Troubled Wockhardt recalls blood pressure med in U.S.

India's Wockhardt may have two of its plants banned by the FDA from shipping to the U.S. but it still has product on the market and it says some of it needs to be recalled. The drugmaker is retrieving nearly 95,000 bottles of blood pressure tablets because they are out of spec for thickness.

Wockhardt Chairman Habil Khorakiwala

According to the FDA's most recent Enforcement Report, Wockhardt began voluntarily recalling 13 lots, 93,393 bottles, of captopril in March after discovering some tablets failed specifications. It was not clear from the recall at which plant the pills were manufactured.

In 2013, the FDA banned Wockhardt's plants in Chikalthana and Waluj for a long list of issues that it outlined in a warning letter.
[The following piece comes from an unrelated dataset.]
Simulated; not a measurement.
{"formula": "TaNbBeB", "space_group": "Amm2", "property": "optical response and colour of a metal", "method": {"name": "r²SCAN", "program": "dft", "known_error": "In our tests on 21 metals, its reflectance near 633 nm missed the measured one by 4 percentage points in the median, but by 19 to 28 in copper, TiN and AuAl₂, and in an earlier test by 38 in VN."}, "notes": ["The spectrum is that of independent particles, without local fields or spin–orbit coupling. The free electrons' damping isn't calculated, but taken as 0.1 eV. The transitions between bands are smeared by 0.1 eV, and their lifetimes, which would smooth peaks and dips, are left out.", "A reflectance is a flat surface's at normal incidence, and the colour is that of its mirror reflection in daylight. They and ε are means over polarisations. The film is free-standing and has that mean ε, and the sunlight is AM1.5G. The sphere is far smaller than the wavelength, and a value for a range is a mean over photon energy.", "The lowest plasmon is taken as the first energy at which ε₁ rises through zero with an ε₂ under 2, or under 5 if that zero is sharp. The strongest peak of energy loss can lie far higher. Over 8 eV ε₁ often grazes zero, so the plasmon can be many eV wide, and another zero could have counted. Its energy hasn't been tested against measurement."], "structure": {"cell": {"a": 3.266, "b": 3.325, "c": 8.925}, "sites": [["Ta", "2a", 0, 0, 0], ["Nb", "2b", 0.5, 0, 0.2921], ["Be", "2a", 0, 0, 0.7071], ["B", "2b", 0.5, 0, 0.5792]], "relaxed_in": "r²SCAN", "starting_structure": "a calculated one from the Alexandria database"}, "values": {"unscreened_plasma_energy_of_free_electrons_eV": 4.86, "least_unscreened_plasma_energy_over_polarisations_eV": 3.96, "polarisation_of_plasmon_and_onset": "along a", "lowest_plasmon_eV": 8.02, "interband_onset_eV": null, "reflectance_percent": {"450 nm": 45, "550 nm": 49, "633 nm": 51, "650 nm": 50}, "permittivity_at_633_nm": {"ε1": 5.9, "ε2": 20}, "interband_ε2": {"0.5 eV": 43, "0.75 eV": 19, "1 eV": 15, "1.25 eV": 18, "1.5 eV": 19, "2 eV": 20, "3 eV": 15, "5 eV": 14}, "colour_CIELAB": {"L*": 76, "a*": 0, "b*": 4, "C*": 4}, "sunlight_absorbed_by_an_opaque_piece_percent": 47, "daylight_through_a_10_nm_film_percent": 24, "width_of_hyperbolic_range_eV": 0.0, "absorption_of_a_small_sphere_in_water_um2_per_um3": {"400 to 700 nm": 13, "700 to 1350 nm": 6.0}, "mean_interband_ε2_from_800_to_2500_nm": 21}, "ground_state": {"method": "r²SCAN", "program": "dft", "energy_above_hull_meV_per_atom": 0, "magnetic_order": "none"}, "notes_on_the_results": {"notes": ["The free electrons' plasma energy is 4.86 eV (6.1 along a, 4.2 along b and 4.0 along c). The plasmon is given for light polarised along a, where the crystal conducts best. That polarisation's ε₁ first rises through zero at 1.50 eV, but with an ε₂ of 17 that is too damped to count as a plasmon. The lowest zero that is sharp, or has little loss, is the plasmon at 8.02 eV.", "Up to 8 eV, the mean ε₂ of the transitions between bands has a local peak of 20 at 1.7 eV. For light polarised along a, the ε₂ of the transitions between bands is already over 1 at 0.3 eV, the lowest energy that is looked at, so no onset is given. A clear window, in which it stays under 1 just above the plasmon, is looked for only where the plasmon lies under 5 eV.", "At 633 nm, depending on the polarisation, it reflects 50% along a, 52% along b and 50% along c, a contrast of 2 points.", "The absorption of a small sphere of it in water has no strong, clear peak between 0.5 and 5 eV, but rises to 34 μm² per μm³ by 5 eV. The sphere's plasmon needs ε₁ near −3.5 and a small ε₂.", "From 0.90 eV to 1.50 eV, ε₁ is negative for one polarisation and positive for another, and that is the widest of several such stretches. But to count as hyperbolic it has to be larger in size than ε₂ in both, and no such range is 0.05 eV wide. Within that stretch it comes nearest at 1.20 eV, where ε is −8.5 + 15i along a, 11 + 20i along b and 7.8 + 23i along c."]}, "run_times": {"this_property": ["r²SCAN single point with independent-particle optics (4 atoms, 1,200 k-points, 600-point k-mesh for the optics, 43 bands, k·p interpolation between the k-points): 27 s on 4 vCPUs (AMD EPYC)."]}}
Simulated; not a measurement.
{"material": "amorphous Ti₆₀Ta₃₁Ba₉ oxide", "family": "optical oxide films and glasses", "design": {"base": "Ti", "second": "Ba", "second_percent": 9, "third": "Ta", "third_percent": 31, "fourth": null, "fourth_percent": 0}, "nominal_atomic_percent": {"Ba": 2.94, "O": 67.37, "Ta": 10.11, "Ti": 19.58}, "method": "One cell of this glass, which learned potentials quenched from the melt and DFT then relaxed. One cell's values scatter about the glass's. Springs kept the hot anions from pairing. So fast a quench leaves more disorder than a real glass has, and the composition may really crystallise or unmix. VASP then calculated the cells in r²SCAN+rVV10 at one k-point, without spin. A cell counts as relaxed if no force is over 0.15 eV/Å. A learned potential proposes how the ions follow a strain or a field, and directions in which it slides are pinned. That can leave one cell's modulus a fifth too high. The moduli are Voigt's averages, an upper bound. Neighbours are counted within 1.32 times the cation's usual distance to its three nearest anions, and their means are over the cations. The mean bond length averages each kind of bond's median. The formation energy is from the elements' crystals and molecules, whose runs had their own cutoff and k-meshes, with no correction. The electrons' responses are plain r²SCAN's. The spectrum is of independent electrons on a finer mesh, with the empty bands raised by HSE06's shift. Tauc's line is fitted where α is 30,000 to 200,000 per cm, and no gap is given where it ends well below the cells' lowest transitions. The index is at 633 nm, from ε∞ in a finite field, with that spectrum's dispersion.", "check_against_measurements": {"summary": "Against measurements on dense films and bulk glasses of oxides and oxynitrides, this method's mean error, and its root-mean-square error in a change, were: density 1% low and 5% (45 cases); Young's modulus 18% low and 21% (29 cases); index 1% high and 3% (34 cases); dielectric constant κ 3% low and 37% (76 cases); Tauc gap 13% low and 23% (31 cases, and 1 with no value). Over amorphous materials of all sorts, they were 1% high and 2% for 50 bond lengths, and 1% high and 13% for 53 coordination numbers. No formation energy or thermal conductivity was compared.", "properties": {"density": {"bar": "met", "least_change_taken_as_resolved": "12%"}, "Young's modulus": {"bar": "missed, with an error in a change of 21% (23% among films), against a bar of 11% and 64% for predicting no change", "least_change_taken_as_resolved": "26%"}, "refractive index": {"bar": "missed, with an error in a change of 4.1% among films, against a bar of 3.5% and 19% for predicting no change", "least_change_taken_as_resolved": "7%"}, "dielectric constant κ": {"bar": "missed, with an error in a change of 37% (45% among films), against a bar of 15% and 90% for predicting no change", "least_change_taken_as_resolved": "57%"}, "Tauc gap": {"bar": "missed, with an error in a change of 23%, against a bar of 9% and 39% for predicting no change", "least_change_taken_as_resolved": "26%"}, "mean bond length": {"bar": "missed, with an error in a change of 2.7% among films, against a bar of 2% and 22% for predicting no change", "least_change_taken_as_resolved": "4%"}, "mean coordination number": {"bar": "missed, with an error in a change of 13% (15% among films), against a bar of 10% and 69% for predicting no change", "least_change_taken_as_resolved": "17%"}}}, "atoms_in_the_cell": {"Ba": 3, "O": 68, "Ta": 10, "Ti": 20}, "density_g_per_cm3": 5.457, "youngs_modulus_gpa": 101.888, "mean_coordination": 6.0, "mean_bond_length_angstrom": 2.076, "formation_energy_ev_per_atom": -3.242, "static_dielectric_constant": 23.684, "refractive_index": 2.235, "tauc_gap_ev": 4.129, "bulk_modulus_gpa": 93.172, "shear_modulus_gpa": 38.66, "electronic_dielectric_constant": 4.742, "hse06_gap_between_levels_at_gamma_ev": 4.187, "failures": [], "structure_from_the_learned_potential": {"cubic_cell_side_angstrom": 10.924, "positions_angstrom": {"Ba": [[5.189, 4.296, 5.315], [0.041, 10.315, 9.548], [1.929, 6.244, 7.73]], "O": [[5.775, 10.648, 2.611], [2.704, 3.298, 10.572], [10.77, 7.222, 1.18], [4.195, 0.357, 0.335], [5.847, 2.926, 7.368], [0.928, 3.396, 7.817], [10.608, 4.349, 3.48], [5.052, 8.892, 0.572], [0.188, 7.523, 6.2], [9.762, 8.132, 4.168], [10.459, 5.152, 8.813], [4.871, 2.717, 3.209], [1.832, 4.297, 1.764], [9.658, 1.685, 8.091], [4.681, 6.943, 7.274], [10.056, 9.977, 6.859], [3.59, 6.396, 1.264], [5.897, 1.985, 1.157], [4.027, 5.097, 9.358], [10.708, 3.943, 0.081], [8.174, 1.228, 6.122], [10.595, 2.635, 5.575], [4.159, 1.57, 8.944], [5.786, 5.323, 2.492], [10.43, 7.643, 9.635], [6.823, 10.684, 10.898], [0.636, 1.851, 10.024], [3.766, 7.702, 9.527], [6.056, 5.989, 10.747], [6.743, 6.594, 5.761], [2.507, 10.196, 8.798], [8.081, 8.128, 0.746], [3.332, 1.326, 6.457], [5.866, 3.176, 9.937], [3.072, 8.401, 2.874], [10.409, 0.012, 4.549], [2.029, 9.062, 0.38], [6.219, 7.705, 2.342], [8.721, 7.066, 7.698], [0.957, 0.926, 6.846], [0.035, 1.259, 1.588], [4.791, 8.032, 4.534], [3.57, 0.198, 3.763], [8.446, 3.418, 9.171], [8.606, 5.993, 10.519], [1.66, 9.355, 5.1], [8.675, 6.461, 2.537], [8.15, 3.821, 6.443], [1.125, 5.245, 5.446], [9.116, 1.933, 3.361], [2.616, 1.708, 1.785], [8.572, 10.009, 2.305], [7.423, 3.682, 3.823], [2.216, 3.114, 4.509], [4.996, 10.159, 8.972], [7.528, 4.248, 1.007], [6.589, 8.03, 9.186], [1.057, 6.667, 3.332], [9.201, 5.516, 5.269], [3.512, 5.629, 3.822], [8.592, 9.534, 9.183], [6.701, 5.383, 8.331], [3.28, 3.783, 7.12], [4.128, 9.633, 6.344], [1.563, 5.957, 10.374], [0.209, 9.37, 2.397], [6.739, 9.368, 6.874], [6.892, 0.907, 8.713]], "Ta": [[1.852, 2.56, 6.326], [4.375, 1.165, 2.246], [3.388, 9.46, 4.523], [1.804, 4.814, 3.645], [10.492, 3.237, 9.117], [9.297, 3.551, 4.512], [3.653, 9.366, 10.354], [7.689, 2.269, 7.57], [6.691, 9.518, 1.448], [1.235, 2.599, 0.799]], "Ti": [[5.6, 8.047, 6.214], [10.105, 0.85, 6.34], [6.888, 9.863, 8.593], [7.287, 6.311, 1.412], [9.453, 8.125, 2.211], [3.708, 0.035, 7.726], [10.709, 6.447, 4.811], [4.428, 3.315, 8.535], [1.366, 8.156, 1.896], [5.324, 6.66, 9.12], [10.575, 5.946, 10.494], [10.736, 9.183, 5.394], [7.951, 5.773, 6.781], [4.484, 6.878, 2.72], [6.419, 3.578, 2.341], [8.616, 7.687, 9.411], [2.964, 5.091, 0.035], [7.156, 4.53, 10.056], [5.634, 1.199, 10.339], [9.873, 0.429, 2.821]]}}, "structure_relaxed_by_dft": {"cubic_cell_side_angstrom": 10.91, "positions_angstrom": {"Ba": [[5.196, 4.316, 5.299], [0.069, 10.295, 9.484], [1.943, 6.234, 7.71]], "O": [[5.771, 10.637, 2.635], [2.665, 3.327, 10.514], [10.752, 7.229, 1.17], [4.169, 0.333, 0.333], [5.823, 2.907, 7.332], [0.92, 3.403, 7.811], [10.598, 4.3, 3.466], [5.025, 8.86, 0.601], [0.171, 7.487, 6.221], [9.758, 8.111, 4.181], [10.404, 5.161, 8.79], [4.886, 2.711, 3.229], [1.815, 4.299, 1.754], [9.643, 1.684, 8.078], [4.698, 6.939, 7.234], [10.049, 9.951, 6.878], [3.56, 6.385, 1.256], [5.875, 1.984, 1.139], [4.036, 5.099, 9.312], [10.68, 3.976, 0.077], [8.161, 1.199, 6.136], [10.602, 2.602, 5.559], [4.158, 1.565, 8.925], [5.768, 5.302, 2.467], [10.411, 7.639, 9.613], [6.793, 10.653, 10.894], [0.582, 1.845, 10.048], [3.772, 7.698, 9.5], [6.042, 5.982, 10.718], [6.782, 6.588, 5.724], [2.533, 10.177, 8.767], [8.074, 8.118, 0.757], [3.324, 1.328, 6.424], [5.853, 3.172, 9.905], [3.06, 8.375, 2.879], [10.427, 10.893, 4.566], [2.026, 9.062, 0.377], [6.216, 7.675, 2.349], [8.687, 7.102, 7.686], [0.954, 0.924, 6.877], [0.032, 1.316, 1.672], [4.792, 8.004, 4.526], [3.515, 0.204, 3.742], [8.425, 3.417, 9.147], [8.583, 5.995, 10.519], [1.682, 9.317, 5.162], [8.673, 6.435, 2.539], [8.161, 3.802, 6.424], [1.125, 5.228, 5.439], [9.054, 1.878, 3.428], [2.641, 1.751, 1.748], [8.551, 9.968, 2.343], [7.426, 3.714, 3.797], [2.199, 3.098, 4.483], [5.008, 10.169, 8.974], [7.514, 4.238, 0.989], [6.575, 8.031, 9.189], [1.042, 6.655, 3.33], [9.207, 5.492, 5.266], [3.507, 5.622, 3.813], [8.579, 9.535, 9.2], [6.702, 5.384, 8.297], [3.265, 3.78, 7.09], [4.19, 9.653, 6.314], [1.561, 5.968, 10.328], [0.209, 9.363, 2.402], [6.775, 9.356, 6.858], [6.885, 0.913, 8.721]], "Ta": [[1.826, 2.561, 6.309], [4.372, 1.163, 2.258], [3.392, 9.448, 4.524], [1.798, 4.803, 3.632], [10.462, 3.228, 9.101], [9.273, 3.536, 4.518], [3.655, 9.377, 10.339], [7.67, 2.272, 7.569], [6.669, 9.489, 1.463], [1.214, 2.614, 0.818]], "Ti": [[5.646, 8.031, 6.179], [10.09, 0.838, 6.333], [6.889, 9.855, 8.577], [7.291, 6.292, 1.407], [9.447, 8.112, 2.223], [3.72, 0.05, 7.68], [10.696, 6.435, 4.806], [4.412, 3.318, 8.503], [1.369, 8.151, 1.886], [5.31, 6.673, 9.086], [10.559, 5.927, 10.465], [10.737, 9.144, 5.424], [7.967, 5.772, 6.782], [4.472, 6.87, 2.708], [6.403, 3.562, 2.327], [8.604, 7.692, 9.416], [2.967, 5.097, 0.002], [7.126, 4.528, 10.042], [5.612, 1.176, 10.305], [9.85, 0.408, 2.856]]}}, "run_times": ["melt and quench on the learned potential PET-MAD-S 1.6 (with VASP's single points, to correct its pressure), 6 runs (98 to 101 atoms): 6,879 to 9,375 s each on 4 vCPUs (AMD EPYC).", "r²SCAN+rVV10 relaxation in VASP, 6 runs (98 to 101 atoms): 857 to 4,050 s each on 16 vCPUs (AMD EPYC, Intel Xeon).", "r²SCAN response to a field in VASP, 4 runs (98 to 101 atoms): 2,697 to 3,599 s each on 16 vCPUs (AMD EPYC).", "r²SCAN+rVV10 force constants in VASP, 4 runs (98 to 101 atoms): 999 to 1,335 s each on 16 vCPUs (AMD EPYC, Intel Xeon).", "r²SCAN+rVV10 elastic constants in VASP, 6 runs (98 to 101 atoms): 926 to 1,793 s each on 16 vCPUs (AMD EPYC, Intel Xeon).", "HSE06 levels in VASP, 4 runs (98 to 101 atoms): 224 to 494 s each on 16 vCPUs (AMD EPYC, Intel Xeon).", "r²SCAN optical spectrum in VASP, 4 runs (98 to 101 atoms): 882 to 1,172 s each on 16 vCPUs (AMD EPYC, Intel Xeon)."]}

That included quality-assurance personnel hiding records of batch failures and attempting to destroy some test samples. Inspectors also uncovered "unofficial" records on 75 batches that had a 14% failure rate and problems from black particles to fibers and glass particles in them, while "official records" indicated that the batches all met specifications. There were also sanitation issues.

Wockhardt's problems have not been contained solely to the U.S. The U.K. and Europe also blocked sales from some of Wockhardt's plants in 2013. And while the U.S. never asked Wockhardt to recall products, the drugmaker was ordered to recall 16 meds in the U.K.

The status of improvements that Wockhardt is making is unknown for the Chikalthana plant, but during a reinspection at Waluj this year the FDA found progress there lacking. While the specifics of that visit have not been made public, Wockhardt CEO Habil Khorakiwala has insisted they were not serious and that the company is working on them.